Even a magic SEO wand will not get a web page to rank if the page has not been indexed. Contributor Janet Driscoll Miller suggests that making sure web pages can be indexed is key during an SEO audit.
Indexing is really the first step in any SEO audit. Why?
If your site is not being indexed, it is essentially unread by Google and Bing. And if the search engines can’t find and “read” it, no amount of magic or search engine optimization (SEO) will improve the ranking of your web pages.
In order to be ranked, a site must first be indexed.
Is your site being indexed?
There are many tools available to help you determine if a site is being indexed.
Indexing is, at its core, a page-level process. In other words, search engines read pages and treat them individually.
A quick way to check if a page is being indexed by Google is to use the site: operator with a Google search. Entering just the domain, as in my example below, will show you all of the pages Google has indexed for the domain. You can also enter a specific page URL to see if that individual page has been indexed.
When a page is not indexed
If your site or page is not being indexed, the most common culprit is the meta robots tag being used on a page or the improper use of disallow in the robots.txt file.
Both the meta tag, which is on the page level, and the robots.txt file provide instructions to search engine indexing robots on how to treat content on your page or website.

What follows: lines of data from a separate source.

{"compound": "BaRhGe3", "space_group": "I4mm", "system": "(100) surface", "method": "r2SCAN", "surface energy [J/m2]": 0.82}
{"compound": "(001)-oriented LuSiU surface", "space_group": "P4/nmm, no. 129", "method": "r2SCAN", "surface energy [J/m2]": 1.09}
{"compound": "TlCl3", "space_group": "P-62c", "system": "(0001) surface", "method": "r2SCAN+rVV10", "surface energy [J/m2]": 0.32}
{"compound": "(211)-oriented BePaRh₃ surface", "space_group": "Pm3̄m, no. 221", "system": "another termination", "method": "r2SCAN", "surface energy [J/m2]": 1.66}
{"compound": "(001)-oriented GeLaRu surface", "space_group": "P4/nmm, no. 129", "method": "r2SCAN", "surface energy [J/m2]": 0.42}
{"compound": "(101̄2)-oriented BaCuP surface", "space_group": "P6₃/mmc, no. 194", "method": "r2SCAN+rVV10", "surface energy [J/m2]": 0.80}
{"compound": "(111)-oriented AlBBe surface", "space_group": "F4̄3m, no. 216", "method": "r2SCAN+rVV10", "surface energy [J/m2]": 1.80}
{"compound": "Sr5Ge3", "space_group": "I4/mcm", "system": "(001) surface", "method": "PBE", "surface energy [J/m2]": 0.64}
{"compound": "(011̄8)-oriented calcite-type gallium orthoborate surface", "space_group": "R3̄c, no. 167", "method": "r2SCAN", "surface energy [J/m2]": 1.15}
{"compound": "ScPS", "space_group": "Pnma", "system": "(103) surface", "method": "r2SCAN", "surface energy [J/m2]": 0.83}
{"compound": "(110)-oriented L21 MgNi₂Sb surface", "system": "non-spin-polarized", "method": "r2SCAN+rVV10", "surface energy [J/m2]": 1.07}
{"compound": "Li2PtPb", "space_group": "F-43m", "system": "(110) surface", "method": "r2SCAN+rVV10", "surface energy [J/m2]": 0.87}
{"compound": "(111)-oriented BaIr₂ surface", "space_group": "Fd3̄m, no. 227", "method": "r2SCAN", "surface energy [J/m2]": 0.54}
{"compound": "(101̄2)-oriented LaPPt surface", "space_group": "P6₃/mmc, no. 194", "method": "r2SCAN+rVV10", "surface energy [J/m2]": 1.49}
{"compound": "(001)-oriented CaGeRh surface", "space_group": "P4/nmm, no. 129", "method": "r2SCAN", "surface energy [J/m2]": 0.51}
{"compound": "(101̄4)-oriented BaCu₂Ga surface", "space_group": "R3̄m, no. 166", "method": "PBE", "surface energy [J/m2]": 0.68}
{"compound": "(0001)-oriented RbS₂Y surface", "space_group": "P3̄m1, no. 164", "method": "r2SCAN+rVV10", "surface energy [J/m2]": 0.64}
{"compound": "(112)-oriented NaPd₂Sr₂ surface", "space_group": "Immm, no. 71", "method": "r2SCAN", "surface energy [J/m2]": 0.55}
{"compound": "(001)-oriented CsLaP₄Rh₄ surface", "space_group": "P4/mmm, no. 123", "method": "r2SCAN", "surface energy [J/m2]": 0.34}
{"compound": "(001)-oriented HgPd₂Sc₂ surface", "space_group": "P4mm, no. 99", "method": "r2SCAN+rVV10", "surface energy [J/m2]": 0.66}
{"compound": "(201)-oriented PPtRa surface", "space_group": "P2₁3, no. 198", "method": "r2SCAN", "surface energy [J/m2]": 0.65}
{"compound": "(201)-oriented I₂O₂Pb₃ surface", "space_group": "C2/m, no. 12", "method": "r2SCAN+rVV10", "surface energy [J/m2]": 0.27}
{"compound": "HfNH", "space_group": "R-3m", "system": "(0001) surface", "method": "r2SCAN+rVV10", "surface energy [J/m2]": 0.93}
{"compound": "NbSnSb", "space_group": "Fmmm", "system": "(100) surface", "method": "r2SCAN+rVV10", "surface energy [J/m2]": 1.45}
{"compound": "barium thorium oxide (BaThO₃)", "space_group": "Pnma, no. 62", "system": "(001) surface plane", "method": "r2SCAN+rVV10", "surface energy [J/m2]": 1.01}
{"compound": "(001)-oriented Au₃CsGa₂Sb₂ surface", "space_group": "P4̄m2, no. 115", "system": "another termination", "method": "r2SCAN+rVV10", "surface energy [J/m2]": 0.47}
{"compound": "(110)-oriented AuPbSr surface", "space_group": "F4̄3m, no. 216", "system": "another termination", "method": "r2SCAN", "surface energy [J/m2]": 0.66}
{"compound": "(110)-oriented AgAsMg surface", "space_group": "F4̄3m, no. 216", "method": "PBE", "surface energy [J/m2]": 0.54}
{"compound": "(001)-oriented Mo₂Ta₇Tl surface", "space_group": "P4/nmm, no. 129", "method": "r2SCAN+rVV10", "surface energy [J/m2]": 0.49}
{"compound": "BaLu2NiO5", "space_group": "P4/mbm", "system": "(001) surface, no spin", "method": "r2SCAN", "surface energy [J/m2]": 1.56}
{"compound": "(0001)-oriented CdMo₂S₆Zr surface", "space_group": "P6₃/m, no. 176", "system": "another termination", "method": "r2SCAN", "remark": "may be polar", "surface energy [J/m2]": 0.48}
{"compound": "Sr2NbMo3P4", "space_group": "P42/mcm", "system": "(001) surface, another cut", "method": "PBE", "surface energy [J/m2]": 1.01}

First-principles data

Calculations on Sr-åkermanite (Sr2MgSi2O7) (space group P-421m) with r2SCAN+rVV10 yield a density of 3.72 g/cm³, an energy above competing phases of -8 meV/atom and a cohesive energy of 6.21 eV/atom.
With optB86b-vdW, we obtain for rhombohedral Pt4Os (space group #166) a density of 21.35 g/cm³, an energy above competing phases of 37 meV/atom and a states at Fermi level of 1.30 per eV per atom.
With r²SCAN, we obtain for ZrAuIn (space group F-43m) a density of 9.90 g/cm³, an energy above competing phases of -76 meV/atom and a cohesive energy of 4.45 eV/atom.
Calculations on monoclinic Bi5Sn2Ba4 (space group #10) with r²SCAN yield a density of 7.21 g/cm³, an energy above competing phases of 39 meV/atom, a cohesive energy of 3.17 eV/atom and a states at Fermi level of 0.45 per eV per atom.
Calculations on orthorhombic LaTe3 (space group #63) with optB86b-vdW yield a density of 6.76 g/cm³, an energy above competing phases of -11 meV/atom and a states at Fermi level of 0.24 per eV per atom. In experiments on it, the density is 6.88 g/cm³ (orthorhombic (pseudotetragonal)).
Calculations on CaAl2Si2-type Mg2BaAs2 with r²SCAN yield a density of 4.13 g/cm³, an energy above competing phases of -123 meV/atom and a cohesive energy of 3.39 eV/atom.
Calculations on orthorhombic NiThSi2 (space group #63) with r²SCAN yield a density of 8.32 g/cm³, an energy above competing phases of -45 meV/atom, a cohesive energy of 5.83 eV/atom and a states at Fermi level of 0.38 per eV per atom.
Calculations on orthorhombic MgCu2GeSe4 (space group #31) with r²SCAN yield a density of 4.95 g/cm³, an energy above competing phases of 20 meV/atom and a cohesive energy of 3.51 eV/atom.
With r²SCAN, we obtain for Li2ZnGeSe4 (space group Pc) a density of 4.14 g/cm³, an energy above competing phases of -19 meV/atom and a cohesive energy of 3.24 eV/atom. Experimentally, it has a density of 4.193 g/cm³ (monoclinic, calculated from X-ray cell).
With r2SCAN+rVV10, we obtain for cubic ScTe (space group #225) a density of 5.68 g/cm³, an energy above competing phases of 77 meV/atom, a cohesive energy of 4.62 eV/atom and a states at Fermi level of 0.73 per eV per atom. In the lab, ScTe (hexagonal, P63/mmc) shows a density of 5.65 g/cm³ (298 K).
Calculations on Y2Al3 (space group Fdd2) with r²SCAN yield a density of 3.81 g/cm³, an energy above competing phases of 44 meV/atom, a cohesive energy of 4.30 eV/atom and a states at Fermi level of 0.72 per eV per atom.
Calculations on KSn2 (space group P-3m1) with r²SCAN yield a density of 4.17 g/cm³, an energy above competing phases of 42 meV/atom, a cohesive energy of 2.68 eV/atom and a states at Fermi level of 0.46 per eV per atom.
Calculations on FePS (space group P21/c) with r²SCAN yield a density of 5.06 g/cm³, an energy above competing phases of 37 meV/atom and a cohesive energy of 4.13 eV/atom. In experiments on FePS (P21/c), the density is 4.84 g/cm³ (arsenopyrite type, 298 K, X-ray density).
With r²SCAN, we obtain for tetragonal BeAg2GeS4 (space group #82) a density of 4.47 g/cm³, an energy above competing phases of -2 meV/atom and a cohesive energy of 3.69 eV/atom.
With r2SCAN+U, we obtain for orthorhombic MgCuO2 (space group #67) a density of 5.27 g/cm³ and an energy above competing phases of 29 meV/atom.
With r2SCAN+rVV10, we obtain for orthorhombic BiLa3Te2 (space group #65) a density of 7.05 g/cm³, an energy above competing phases of 0 meV/atom, a cohesive energy of 5.05 eV/atom and a states at Fermi level of 0.52 per eV per atom.
With r²SCAN, we obtain for cubic Ni4MnEr (space group #216) a density of 9.46 g/cm³, an energy above competing phases of 8 meV/atom and a states at Fermi level of 0.81 per eV per atom.
With HSE06, we obtain for triclinic MoErO4Br (space group #2) a density of 5.49 g/cm³ and an energy above competing phases of -7 meV/atom.
With r2SCAN+rVV10, we obtain for PdP2O6 (space group Pmna) a density of 3.76 g/cm³, an energy above competing phases of -34 meV/atom and a cohesive energy of 5.06 eV/atom.
Calculations on orthorhombic Nb2BN (space group #63) with PBEsol yield a density of 8.06 g/cm³, an energy above competing phases of 13 meV/atom and a states at Fermi level of 0.28 per eV per atom. Experiment gives it a density of 7.85 g/cm³ (orthorhombic, powder, X-ray density, nitrogen-deficient Nb2BN(1-x), X-ray diffraction).
Calculations on rhombohedral Na2SnB2O6 (space group #148) with r²SCAN yield a density of 3.96 g/cm³, an energy above competing phases of -20 meV/atom and a cohesive energy of 5.47 eV/atom.
With r²SCAN, we obtain for hexagonal AlSc3B4 (space group #187) a density of 3.35 g/cm³, an energy above competing phases of 67 meV/atom, a cohesive energy of 5.77 eV/atom and a states at Fermi level of 0.52 per eV per atom.
With r2SCAN+rVV10, we obtain for tetragonal BeMgS2 (space group #122) a density of 2.24 g/cm³, an energy above competing phases of 76 meV/atom and a cohesive energy of 4.36 eV/atom.
Calculations on tetragonal Ir2NiU (space group #123) with r²SCAN yield a density of 18.13 g/cm³, an energy above competing phases of 6 meV/atom, a cohesive energy of 6.63 eV/atom and a states at Fermi level of 1.17 per eV per atom.
With r2SCAN+rVV10, we obtain for Ba2Bi (space group I4/mmm) a density of 6.02 g/cm³, an energy above competing phases of 21 meV/atom, a cohesive energy of 3.33 eV/atom and a states at Fermi level of 0.41 per eV per atom.
With r²SCAN, we obtain for hexagonal Sn4Mn6SmGe2 (space group #191) a density of 7.73 g/cm³, an energy above competing phases of 23 meV/atom and a states at Fermi level of 0.56 per eV per atom.
Calculations on orthorhombic MoBi2O6 (space group #64) with r²SCAN yield a density of 8.41 g/cm³, an energy above competing phases of 59 meV/atom and a cohesive energy of 4.71 eV/atom. In experiments on MoBi2O6 (γ'', orthorhombic, metastable), the density is 7.85 g/cm³ (X-ray density).
With r2SCAN+U, we obtain for monoclinic BaV2O10P2 (space group #14) a density of 3.90 g/cm³ and an energy above competing phases of 6 meV/atom.
Calculations on monoclinic ordered AgInSe1.5S0.5 (space group #5) with r2SCAN+rVV10 yield a density of 5.61 g/cm³, an energy above competing phases of 2 meV/atom and a cohesive energy of 3.35 eV/atom.
Calculations on BaY2Se3 (space group P-3m1) with r²SCAN yield a density of 5.61 g/cm³, an energy above competing phases of 14 meV/atom, a cohesive energy of 5.10 eV/atom and a states at Fermi level of 0.40 per eV per atom.
With r²SCAN, we obtain for hexagonal Ti3SiC2 (space group #194) a density of 4.51 g/cm³, an energy above competing phases of -10 meV/atom, a cohesive energy of 6.58 eV/atom and a states at Fermi level of 0.36 per eV per atom. When it is measured, the density is 4.5 g/cm³ (312 MAX phase).
Calculations on orthorhombic SiSe (space group #63) with r2SCAN+D4 yield a density of 3.59 g/cm³ and an energy above competing phases of 49 meV/atom.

Computed values

compound & space group & system & method & remark & result & observed \\
\hline
Nb$_5$Al$_2$C$_3$ & R-3m, No. 166 & under biaxial strain of +2.25% in the (0001) plane & PBEsol & - & lattice constant a 3.163 Å; lattice constant c 48.48 Å; density 6.578 g/cm³; mean distance to the nearest neighbour 2.320 Å; shortest distance from C to its first shell of neighbours 2.174 Å; longest distance from C to its first shell of neighbours 2.244 Å & - \\
Ba3ZrHf2O9 & P4/mmm & - & PBE & - & calculated smallest direct gap 3.523 eV & - \\
Ti$_2$GaB & P6$_3$/mmc, No. 194 & in the Ti$_2$GaC lattice & PBEsol & - & density of states within about 0.2 eV of the Fermi level 0.686 states/eV per atom & - \\
ordered W$_{0.75}$Mo$_{0.25}$S$_2$ & P-6m2, No. 187 & +3.6% shear deformation between [0001] and [11-20] & HSE06@PBE & - & calculated band gap 1.43 eV & W0.75Mo0.25S2 (alloy, P63/mmc): band gap 2.27 eV (1 layer, 300 K, scanning tunnelling spectroscopy) \\
ordered Ga$_{0.5}$In$_{1.5}$O$_3$ & Cm, No. 8 & under biaxial strain of +0.8% in the (001) plane & PBE & doubtful & hole mass (harmonic mean over directions) 1.528 m_e & - \\
B1 strontium selenide & - & under biaxial strain of +3% in the (001) plane & LDA & - & volume 30.4 Å³/atom & unstrained SrSe (Fm-3m): volume 30.23 Å³/atom (diffraction) \\
La2FeAlO6 & R-3 & - & SevenNet-l3i5 (machine-learned potential) & - & shear modulus (Hill average) 74.55 GPa; Young's modulus (Hill average) 190.5 GPa; elastic constant C11 253.2 GPa; elastic constant C12 107.5 GPa; elastic constant C13 71.81 GPa; elastic constant C33 274.6 GPa & - \\
HfCoNiSi$_2$ & I-4m2, No. 119 & +2.4% shear deformation between [001] and [110] & PBEsol & - & mean distance to the nearest neighbour 2.344 Å; shortest distance from Si to its first shell of neighbours 2.225 Å; longest distance from Si to its first shell of neighbours 2.296 Å & - \\
HgBrI & P-4m2, No. 115 & - & PET-OMAD-S+D3(BJ) (machine-learned potential) & - & volume 33.4 Å³/atom & - \\
SnSiO4 & C2 & +1.5% uniaxial strain along [010], other dimensions held & PBEsol & - & energy relative to the unstrained cell 0.201 meV/atom; uniaxial stress, positive in tension 0.566 GPa & - \\
MgCeRu$_2$O$_6$ & R32, No. 155 & P = 2 GPa & PBEsol & - & net moment 0.19 μB/atom & - \\
DyMnGe$_3$ & P6$_3$/mmc, No. 194 & - & PBE & - & volume 18.0 Å³/atom & - \\
Ag$_3$CuIn$_8$ & C222, No. 21 & uniaxially strained by -2.4% along [100], zero transverse strain & PBE+D3(BJ) & - & density of states within about 0.4 eV of the Fermi level 0.360 states/eV per atom & - \\
Fe$_4$CoNi & Amm2, No. 38 & +0.75% shear deformation between [010] and [100] & PBE & - & mean distance to the nearest neighbour 2.454 Å; shortest distance from Co to its first shell of neighbours 2.447 Å; longest distance from Co to its first shell of neighbours 2.901 Å & - \\
Ba$_2$TiTaO$_6$ & P4/mmm, No. 123 & under biaxial strain of +2% in the (100) plane & PET-OMat-S (machine-learned potential) & - & energy relative to the unstrained cell 9.820 meV/atom; mean in-plane stress, positive in tension 5.508 GPa & - \\
ordered Hf$_{0.75}$Zr$_{0.25}$O$_2$ & Amm2, No. 38 & uniaxial strain ∥ [001]: +2% & HSE06@PBE & - & calculated smallest direct gap 6.511 eV & - \\
YAl$_3$N$_4$ & Pm-3m, No. 221 & - & PBEsol & without LO-TO splitting & top optical phonon 742 cm-1 & - \\
KSbHf$_2$O$_6$ & I-42m, No. 121 & - & MACE-MPA-0 (machine-learned potential) & - & volume 13.6 Å³/atom & - \\
Ba$_2$PbHf$_3$O$_9$ & P4/mmm, No. 123 & - & PBE & doubtful & hole mass (harmonic mean over directions) 1.661 m_e & - \\
chromium antimony trisulfide (CrSbS$_3$) & - & free-standing 2D crystal & HSE03 & - & largest spin moment on one atom 3.261 μB & - \\
Pd$_2$Pt$_2$GeSi$_3$ & Pm, No. 6 & - & PET-OMat-S (machine-learned potential) & - & volume 15.6 Å³/atom & - \\
Hf2SSe3 & P-3m1 & P-3m1 order with 12% unlike pairs & HSE06@PBE & - & calculated band gap 1.02 eV & Hf2SSe3 (alloy, P-3m1): band gap 1.35 eV (300 K, optical absorption edge) \\
Li$_3$Zn & Fm-3m, No. 225 & - & PBEsol & - & density of states within about 0.2 eV of the Fermi level 0.454 states/eV per atom; mean Fermi velocity 7.434 10⁵ m/s & - \\
Hf3PtS3Se5 & P3m1 & - & MACE-MPA-0+D3(BJ) (machine-learned potential) & - & energy of formation -1.26 eV/atom & - \\
ordered Bi$_2$S$_{1.5}$Te$_{1.5}$ & R3m, No. 160 & - & PBE+D3(BJ) & - & volume 29.2 Å³/atom & - \\
In$_2$GaAlSb$_4$ & P-4m2, No. 115 & - & PBE+D3(BJ) & - & volume 31.7 Å³/atom & - \\
ordered In$_{0.5}$Ga$_{1.5}$O$_3$ & Cm, No. 8 & - & PBE & - & energy of formation -1.64 eV/atom & - \\
WMo$_2$VTe$_8$ & Pm, No. 6 & under biaxial strain of -1% in the (001) plane & PBE+D3(BJ) & - & volume 23.6 Å³/atom & - \\
Bi2O2Se & I4/mmm & -4.5% uniaxial strain along [001], other dimensions held & PBEsol & - & lowest optical phonon at the zone centre (negative if imaginary) 72.84 cm⁻¹ & - \\
Ag$_2$CuSn & Pmm2, No. 25 & - & PET-OMat-S (machine-learned potential) & - & shear modulus (Hill average) 19.31 GPa; Young's modulus (Hill average) 53.66 GPa; Poisson's ratio (Hill average) 0.390; longitudinal speed of sound in a polycrystal 3.398 km/s; transverse speed of sound in a polycrystal 1.446 km/s; elastic Debye temperature 186.1 K & - \\
IrPt$_2$Ni$_5$Si$_8$ & Pm, No. 6 & under biaxial strain of -1.2% in the (001) plane & PBEsol & - & longest distance from Ni to its first shell of neighbours 2.761 Å; strain normal to the (001) plane 0.863 % & - \\
zirconium dioxide (ZrO$_2$) & P4$_2$/nmc, No. 137 & P = 3 GPa & LDA & without LO-TO splitting & top optical phonon 674 cm-1 & ZrO2 (tetragonal, P42/nmc) at ambient pressure: highest zone-centre phonon 648 cm⁻¹ (powder, Raman spectroscopy) \\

Calculated properties

LaNiB3O7 (space group Cmme) | r2SCAN+U | maximum zone-center phonon frequency without the nonanalytic correction: 1169 cm^-1 | fraction of the total IR intensity in the strongest line: 30 % | integrated intensity of the strongest infrared band: 3281 km/mol per formula unit | volume-normalized sum of all IR mode intensities: 100.56 km/mol per Å³ | wavenumber of the most intense infrared absorption band: 1169 cm^-1
2H-tungsten(IV) telluride | HSE06 | calculated minimum direct band gap: 1.47 eV
MgMo3S4 (space group P-1) | r2SCAN+rVV10 | density: 5.22 g/cm3 | E_compound − E_competing phases: -9 meV atom⁻¹ | cohesive energy: 5.01 eV per atom
Na2MgSnS4 (space group C2) | r2SCAN+rVV10 | density: 2.92 g/cm3 | E_compound − E_competing phases: 49 meV atom⁻¹ | cohesive energy: 3.65 eV per atom
Cd4ZnTe5 (space group I-4), temperature: 300, mass of: Te, mass: 32.1 | Boltzmann equation in r2SCAN, with Te's mass set to 32.1 | average lattice thermal conductivity at 300 K (BTE, r2SCAN) with the atomic mass of one element changed: 6.34 W/(m·K) | largest principal value of the r2SCAN BTE lattice thermal conductivity tensor at 300 K with the mass of one element artificially altered: 6.54 W/(m·K) | smallest principal component of the lattice thermal conductivity tensor at 300 K from the Boltzmann transport equation with r²SCAN and a modified mass for one element: 5.96 W/(m·K) | r2SCAN-BTE phonon thermal conductivity anisotropy factor (highest/lowest direction) at 300 K after changing the atomic mass of one element: 1.10 | mean phonon thermal conductivity of the isotopically pure crystal at 300 K from the Boltzmann transport equation in r2SCAN, with the mass of one element altered: 6.48 W/(m·K) | mean relative phonon linewidth at 300 K (BTE, r2SCAN, one element's mass changed): 0.99 %
TaMo3 (space group Fm-3m) | G0W0@r2SCAN | inelastic lifetime τ of 2 eV electrons in the G0W0 approximation: 16.2 fs | single-shot GW inelastic MFP of excited electrons at 2 eV: 7.2 nm | single-shot GW inelastic MFP of excited electrons at 5 eV: 1.2 nm | G0W0 quasiparticle lifetime of holes 2 eV below the Fermi level: 10.2 fs | G0W0 hole inelastic mean free path at 2 eV: 4.5 nm
Nd4OsIn (space group F-43m) | Meep, on r2SCAN | image contrast of the mask's dense lines: 92.4 % | mask ΔBF between two pitches: 14.7 nm
Dy2Y2Ir3 (space group R-3m) | r2SCAN | cell volume per atom: 22 Å3/atom
MgHfN2 (space group I4_1/amd) | r2SCAN with independent particles and HSE06's gap | polarization-dependent absorption edge shift: 0.16 eV | IPA optical dielectric constant: 6.87 | maximum theoretical power conversion efficiency (PCE) of a solar absorber layer 500 nm thick: 3.2 % | α at λ = 589 nm: 0.01 per μm
LaCuTe2 (space group P2_1/c) | r2SCAN with the gap of HSE06, with independent particles | n_max at 1310 nm: 3.48
Sc4Sb3S (space group Cmmm) | r2SCAN+rVV10 | E_form: -1.3 eV per atom
NiAsO3 (space group P-31m), temperature: 300 | Boltzmann equation in r2SCAN+U (remark: without scattering by spins) | average lattice thermal conductivity at 300 K (r2SCAN+U): 19.1 W/(m·K) | lowest directional κ_L at 300 K (r2SCAN+U, phonon BTE): 14.75 W/(m·K) | r2SCAN+U Boltzmann-transport phonon thermal conductivity anisotropy factor (highest/lowest direction) at T = 300 K: 1.44
LuPaO4 (space group P4/mmm) | r2SCAN | bulk elastic modulus: 218 GPa
PbBiO2Br (lead bismuth oxybromide) (space group I4mm) | HSE06+D3 | E_form: -1.2 eV per atom
InGeO3 (space group P-31m) | HSE06 | lattice thermal conductivity along the a axis at 300 K from the Boltzmann transport equation with HSE06: 22.07 W/(m·K) | HSE06 phonon thermal conductivity in the b direction at 300 K from Boltzmann transport theory: 22.07 W/(m·K) | lattice part of the thermal conductivity parallel to c at 300 K (Boltzmann transport theory, HSE06 hybrid DFT): 17.05 W/(m·K) | phonon MFP at 50% of cumulative κ_L at 300 K from the HSE06 Boltzmann transport equation: 226.9 nm | average isotopically pure lattice thermal conductivity at 300 K (BTE, HSE06): 20.59 W/(m·K) | 4-phonon scattering normalised by total scattering for heat-transporting modes at 300 K (phonon Boltzmann equation, HSE06 hybrid DFT): 5.0 %
SrV2O6 (strontium metavanadate) (space group Pbcn) | r2SCAN | r2SCAN-BTE phonon thermal conductivity at 300 K, maximised over all directions: 3.93 W/(m·K)
CdGeN2 (space group Pna21) | a fit to the RPA's screening (on r2SCAN's bands) | reciprocal screening length: 1.39 Å⁻¹
AgZn2AlO4 (space group I-42m), temperature: 300 | Boltzmann equation in the hybrid HSE06 | direction-averaged lattice thermal conductivity κ_lat at 300 K from the HSE06 phonon BTE: 5.82 W/(m·K) | HSE06-BTE phonon thermal conductivity at 300 K, minimised over all directions: 5.13 W/(m·K) | anisotropy factor κ_lat(max)/κ_lat(min) at T = 300 K from the BTE with the HSE06 hybrid functional: 1.20 | average phonon linewidth-to-frequency ratio at 300 K from the Boltzmann transport equation with HSE06: 2.12 % | coherence fraction κ_C/κ_L at 300 K (HSE06, BTE): 3.41 %
BaMn2O(AsO4)2 (space group C2) | Boltzmann equation in r2SCAN+U (remark: without scattering by spins) | r2SCAN+U Boltzmann-transport phonon thermal conductivity anisotropy factor (highest/lowest direction) at T = 300 K: 1.94 | lowest directional κ_L at 300 K (r2SCAN+U, phonon BTE): 1.97 W/(m·K) | average lattice thermal conductivity at 300 K (r2SCAN+U): 2.80 W/(m·K)
Cd2SnSiAs4 (space group I-4) | r2SCAN+rVV10 | net magnetic moment μ: 0.0 μ_B/atom
Sc7Al3 (space group Immm) | r2SCAN, from the optical spectrum | plasma frequency of the conduction electrons: 2.18 eV
HfSiO4 (hafnium(IV) silicate) (space group I4_1/amd) | HSE06 | calculated band gap: 7.3 eV [experiment: HfSiO4 (amorphous): band gap 6.0 eV]
KBrO4 (potassium perbromate) (space group I4_1/a) | HSE06 (remark: without LO-TO splitting) | maximum zone-center phonon frequency (no LO-TO splitting): 937 cm^-1
(110)-oriented Sc3Se3S surface (space group I4_132) | r2SCAN | workfunction: 4.5 eV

The difference is that the robots meta tag appears on an individual page, while the robots.txt file provides instructions for the site as a whole. On the robots.txt file, however, you can single out pages or directories and how the robots should treat these areas while indexing. Let’s examine how to use each.
If you’re not sure if your site uses a robots.txt file, there’s an easy way to check. Simply enter your domain in a browser followed by /robots.txt.
Here is an example using Amazon (https://www.amazon.com/robots.txt):
The list of “disallows” for Amazon goes on for quite awhile!
Google Search Console also has a convenient robots.txt Tester tool, helping you identify errors in your robots file. You can also test a page on the site using the bar at the bottom to see if your robots file in its current form is blocking Googlebot.
If a page or directory on the site is disallowed, it will appear after Disallow: in the robots file. As my example above shows, I have disallowed my landing page folder (/lp/) from indexing using my robots file. This prevents any pages residing in that directory from being indexed by search engines.
There are many cool and complex options where you can employ the robots file. Google’s Developers site has a great rundown of all of the ways you can use the robots.txt file. Here are a few:
Robots meta tag
The robots meta tag is placed in the header of a page. Typically, there is no need to use both the robots meta tag and the robots.txt to disallow indexing of a particular page.
In the Search Console image above, I don’t need to add the robots meta tag to all of my landing pages in the landing page folder (/lp/) to prevent Google from indexing them since I have disallowed the folder from indexing using the robots.txt file.
For example, you can tell search engines that links on the entire page should not be followed for search engine optimization purposes. That could come in handy in certain situations, like on press release pages.
Probably the two directives used most often for SEO with this tag are noindex/index and nofollow/follow:
- Index follow. Implied by default. Search engine indexing robots should index the information on this page. Search engine indexing robots should follow links on this page.
- Noindex nofollow. Search engine indexing robots should NOT index the information on this page. Search engine indexing robots should NOT follow links on this page.
The Google Developer’s site also has a thorough explanation of uses of the robots meta tag.
When you have a new page on your site, ideally you want search engines to find and index it quickly. One way to aid in that effort is to use an eXtensible markup language (XML) sitemap and register it with the search engines.
XML sitemaps provide search engines with a listing of pages on your website. This is especially helpful when you have new content that likely doesn’t have many inbound links pointing to it yet, making it tougher for search engine robots to follow a link to find that content. Many content management systems now have XML sitemap capability built in or available via a plugin, like the Yoast SEO Plugin for WordPress.
Make sure you have an XML sitemap and that it is registered with Google Search Console and Bing Webmaster Tools. This ensures that Google and Bing know where the sitemap is located and can continually come back to index it.
How quickly can new content be indexed using this method? I once did a test and found my new content had been indexed by Google in only eight seconds — and that was the time it took me to change browser tabs and perform the site: operator command. So it’s very quick!
Always keep in mind your site has to be indexed in order to be ranked. If search engines can’t find or read your content, how can they evaluate and rank it? So be sure to prioritize checking your site’s indexability when you’re performing an SEO audit.